The main reason Bush is parting with the historical garments now is the problem of storage. For years they were "shoved in closets, piled in boxes, shoved under my bed," he marvels. "I can't protect this any more - the storage, the moth balls. It is fabric, it has to be stored in the right climate." For example, one of the shirts Jackson wore in Dirty Diana is now in delicate condition. "It's French voile. Over 25 years and now simply taking it off and on the mannequins for these exhibitions, it is starting to fall apart and it will be lost."

The book contains other interesting details - such as the fact that Jackson would dance only in Florsheim shoes. "He learned to dance in those shoes because they're what his family could afford when he was little. He'd say, 'I don't care what you do from my ankles up, do not touch my shoes. And don't polish them.' Comfort was the main concern to the dancer. By the time the tour was over, the shoes all fit him like a pair of socks."

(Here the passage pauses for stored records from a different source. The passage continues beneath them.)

Ir 1.766 3.174 18.039
Al 5.433 6.381 18.219
Ir 1.779 9.783 18.235
Al 6.701 2.478 18.799
Ir 2.983 5.801 18.781
Al -0.615 9.207 18.926
Ir 4.23 1.782 19.003
Al 0.427 5.081 19.04
Ir 4.227 8.407 19.072
Ir 6.65 0.319 20.332
Al 2.878 3.671 20.296
Ir -0.675 7.058 20.308
Al 1.813 7.716 20.287
Al 2.954 10.286 20.295
Ir 5.403 4.267 20.742
Al 1.74 0.997 20.89
Ir 4.182 8.375 21.546
Al 0.489 5.075 21.574
Ir 4.169 1.714 21.652
Al -0.677 9.139 21.723
Al 6.684 2.423 21.865
Ir 2.953 5.763 21.857
Ir 1.722 9.785 22.349
Al 5.414 6.369 22.391
Ir 1.744 3.083 22.571
Al 4.24 10.524 22.789
Al 4.216 3.83 23.031
Ir 0.544 7.174 22.979
Ir 0.548 0.487 23.253
Al 2.952 7.816 23.537
Ir 6.652 4.477 23.66
Al 3.006 1.16 23.811
Al 1.803 5.195 24.099
Ir 5.457 8.549 24.065
Ir 5.457 1.871 24.313
Al 0.538 9.245 24.523
Ir 4.234 5.879 24.654
Al 0.573 2.548 24.811
Ir 3.01 9.939 25.047
Al -0.647 6.599 25.162
Ir 3.019 3.261 25.335
Al 5.466 10.642 25.512
Ir 1.795 7.279 25.702
Al 5.465 3.939 25.869
Ir 1.791 0.611 26.011
Al 4.252 7.983 26.233
Ir 0.58 4.647 26.354
Al 4.265 1.312 26.536
Ir -0.628 8.684 26.747
Al 3.038 5.348 26.892
Ir 6.712 2 27.048
Al 1.817 9.376 27.247
Ir 5.487 6.038 27.39
Al 1.827 2.706 27.561
Ir 4.267 10.083 27.737
Al 0.601 6.734 27.939
Ir 4.275 3.4 28.062
Al 0.6 0.03 28.305
Ir 3.038 7.439 28.421
Al 6.715 4.093 28.634
Ir 3.04 0.737 28.707
Al 5.497 8.133 28.994
Ir 1.828 4.788 29.059
Al 5.52 1.445 29.298
Ir 0.63 8.809 29.421
Al 4.285 5.52 29.639
Ir 0.642 2.141 29.723
Al 3.12 9.574 30.011
Ir -0.541 6.186 30.155
Al 3.163 2.812 30.271
Ir 5.571 10.237 30.502
Ir 5.609 3.558 30.841
Al 1.866 6.81 30.846
Al 1.868 0.175 31.087
Ir 4.356 7.601 31.15
Ir 4.384 0.949 31.415
Al 0.628 4.256 31.385
Ir 3.088 4.831 31.702
Al -0.561 8.316 31.686
Al 6.804 1.617 31.999
Ir 1.855 8.969 31.983
Al 5.352 5.636 32.202
Ir 1.886 2.335 32.264
Relaxed crystal structures

CaSO4 (Cmcm), relaxed in PBE:
{"group": "Cmcm", "cell": {"a": 7.118, "b": 6.294, "c": 7.106}, "sites": [["Ca", "4c", 0, 0.1522, 0.25], ["S", "4c", 0, 0.6571, 0.25], ["O", "8f", 0, 0.1996, 0.5821], ["O", "8g", 0.1691, 0.5167, 0.25]]}

Be4O(SO4)3 (P-43m), relaxed in PBE:
{"group": "P-43m", "cell": {"a": 7.012}, "sites": [["O", "1a", 0, 0, 0], ["Be", "4e", 0.1457, 0.1457, 0.1457], ["S", "3d", 0.5, 0, 0], ["O", "12i", 0.1211, 0.1211, 0.3762]]}

B2O2S (R3), relaxed in PBE:
{"group": "R3", "cell": {"a": 15.087, "c": 4.586}, "sites": [["B", "9b", 0.1058, 0.0565, 0], ["B", "9b", 0.2956, 0.0527, -0.0067], ["S", "9b", 0.2433, 0.1385, 0.0507], ["O", "9b", 0.0567, 0.9509, -0.006], ["O", "9b", 0.2538, -0.027, 0.8033]]}

B4O5S (Cc), relaxed in PBE:
{"group": "Cc", "cell": {"a": 11.832, "b": 6.14, "c": 12.777, "beta": 113.35}, "sites": [["S", "4a", 0, 0.3143, 0], ["B", "4a", 0.0751, 0.3544, 0.155], ["B", "4a", 0.8712, 0.1425, -0.005], ["B", "4a", 0.9213, 0.1534, 0.2012], ["B", "4a", 0.2853, 0.4946, 0.2908], ["O", "4a", 0.0272, 0.2762, 0.2295], ["O", "4a", 0.853, 0.0866, 0.0913], ["O", "4a", 0.8884, 0.0968, 0.2892], ["O", "4a", 0.183, 0.4689, 0.1913], ["O", "4a", 0.2856, 0.428, 0.393]]}

B4O5S (C2), relaxed in PBE:
{"group": "I2", "cell": {"a": 9.526, "b": 12.236, "c": 10.839, "beta": 104.2}, "sites": [["S", "4c", 0.6841, 0.9755, 0.2215], ["B", "4c", 0.7978, 0.0984, 0.2454], ["B", "4c", 0.7375, 0.9184, 0.083], ["B", "4c", 0.9097, 0.0643, 0.0675], ["B", "4c", 0.8725, 0.2274, 0.4338], ["O", "4c", 0.8917, 0.1229, 0.1714], ["O", "4c", 0.8359, 0.9686, 0.0277], ["O", "4c", 0.7824, 0.1699, 0.3379], ["O", "4c", 0.6732, 0.8251, 0.0278], ["O", "2a", 0, 0.1072, 0], ["O", "2b", 0, 0.1808, 0.5]]}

The only exception was the pair of custom-made "lean" shoes the trio patented, which bolted to the floor and were designed to make the magic 45-degree leaning move from Jackson's 1987 Smooth Criminal video possible on the live concert stage.

Jackson's flamboyant stage wardrobe came with other practical considerations. The entertainer could also lose up to five pounds of water during a two-hour show, Bush recalls, and as the sets progressed his costumes got progressively smaller, accordingly. "As thin as he was, and he had no hips! We had gimmicks like elastics in the waist of his pants to help them stay up but you could wring water out of his clothes when you took them off."

Bush hasn't exactly retired: He will be touring his book for the next six months through Hard Rock Cafés across Europe, but says he's unlikely to design more stage costumes anytime soon. The King of Style: Dressing Michael Jackson, is published by Inside Editions; Julien's of Hollywood hosts The Collection of Tomkins & Bush auction Dec. 2.